Our monthly art series demystifies the artworks we love—or love to hate. This time we tackle a piece that might be mistaken for a restaurant
In 1990, visitors to the Paula Allen gallery in New York expecting paintings, sculptures, films and installations instead found artist Rirkrit Tiravanija cooking and serving pad Thai from a small cooking station—that was the artwork.
Tiravanija’s Untitled (Pad Thai) was conceived around the same time as a 90s’ art movement known as “relational aesthetics” came into being. The movement required audience interaction to be a part of the artwork, which forged a connection between the artist and viewer, and made the work more than just an object to be viewed. With his work, Tiravanija challenged the established ideas about what art was and how it was valued. His work initially critiqued the art world’s capitalist tendencies and the monetary value placed on art and physical objects, which is a criticism shared by the relational aesthetics movement.

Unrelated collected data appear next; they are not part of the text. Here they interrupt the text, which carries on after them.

Calculated properties

r2SCAN gives tetragonal tungsten silicide (WSi) [P4/nmm, No. 129] (+2% [100] uniaxial strain, lateral dimensions fixed) (remark: without LO-TO splitting) a top zone-centre optical mode of 378 cm-1.
r2SCAN gives cubic BaSrMgMoO6 [F-43m, No. 216] (remark: without LO-TO splitting) a top zone-centre optical mode of 808 cm-1.
PET-OMat-S (machine-learned potential) gives rhombohedral niobium tungsten boride (Nb2WB6) [R-3m, No. 166] (remark: without LO-TO splitting) a top zone-centre optical mode of 815 cm-1.
PBEsol gives hexagonal Zr3Pt2PdZn3 intermetallic [P-62m, No. 189] (remark: without LO-TO splitting) a top zone-centre optical mode of 211 cm-1.
PET-OMat-S (machine-learned potential) predicts that rhombohedral Sc2SbTe [R3m, No. 160] (remark: without LO-TO splitting) has a top zone-centre optical mode of 219 cm-1.
r2SCAN predicts that rhombohedral titanium tin nitride (Ti2SnN) [R-3m, No. 166] (remark: without LO-TO splitting) has a top zone-centre optical mode of 583 cm-1.
WC gives CuInTe2 [I-42d] (remark: without LO-TO splitting) a top zone-centre optical mode of 177 cm-1.
r2SCAN predicts that rhombohedral CdAl4As4S [R3m, No. 160] (remark: without LO-TO splitting) has a top zone-centre optical mode of 457 cm-1.
r2SCAN+D3(BJ) predicts that monoclinic calcium lead bromide (Ca2PbBr6) [C2/m, No. 12] (biaxial ε_∥ = +1.2%, (001) plane) (remark: without LO-TO splitting) has a top zone-centre optical mode of 228 cm-1.
PBEsol predicts that tetragonal zirconium gold germanide (Zr4AuGe) [I422, No. 97] (remark: without LO-TO splitting) has a top zone-centre optical mode of 230 cm-1.
PBEsol predicts that rhombohedral BaTiO3 [R3m] (+1.6% biaxial strain in the (11-20) plane, other dimensions held) (remark: without LO-TO splitting) has a top zone-centre optical mode of 535 cm-1. As measured, unstrained BaTiO3 (R3m) has a highest zone-centre phonon of 522 cm⁻¹ (single crystal, Raman scattering).
PBEsol+D3(BJ) gives cubic sodium barium arsenide (NaBaAs) [F-43m, No. 216] (remark: doubtful; without LO-TO splitting) a top zone-centre optical mode of 156 cm-1.
r2SCAN gives orthorhombic Pb2Sb2O4BrCl [Amm2, No. 38] (-0.8% [001] uniaxial strain) (remark: without LO-TO splitting) a top zone-centre optical mode of 569 cm-1.
r2SCAN predicts that tetragonal SbSeO [I4/mmm, No. 139] (remark: without LO-TO splitting) has a top zone-centre optical mode of 383 cm-1.
HSE12s predicts that tetragonal sodium strontium tin telluride (Na2SrSnTe4) [I-42m, No. 121] (remark: without LO-TO splitting) has a top zone-centre optical mode of 192 cm-1.
PET-OMat-S (machine-learned potential) predicts that SrMn2P2 [P-3m1] (remark: without LO-TO splitting) has a top zone-centre optical mode of 379 cm-1.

At the same time, he also critiqued the post-colonial practice of museums in the west taking and exhibiting objects from other cultures outside of their accurate context. To counter the opaque art world’s exclusivity, he championed a genuine engagement between his artwork and the audience, by making it intrinsically inclusive through the communal engagement that comes from the shared experience of participation, especially sharing a meal together.
While Tiravanija was influenced by many artworks, Marcel Duchamp’s Fountain (1917)—a urinal—and Kazimir Malevich’s White on White (1918)—a white square on another white square—were crucial to changing his notion of what art could be. In Untitled (Pad Thai), Tiravanija exemplifies Duchamp’s principle that art can be whatever the artist says is art—in the process creating a seminal piece in his oeuvre that set the foundation for his subsequent works.
For the follow-up to his Paula Allen debut, Tiravanija presented a similar exhibition at 303 Gallery in New York, named untitled (free) in 1993, but instead of pad Thai, he cooked and served viewers curry and rice.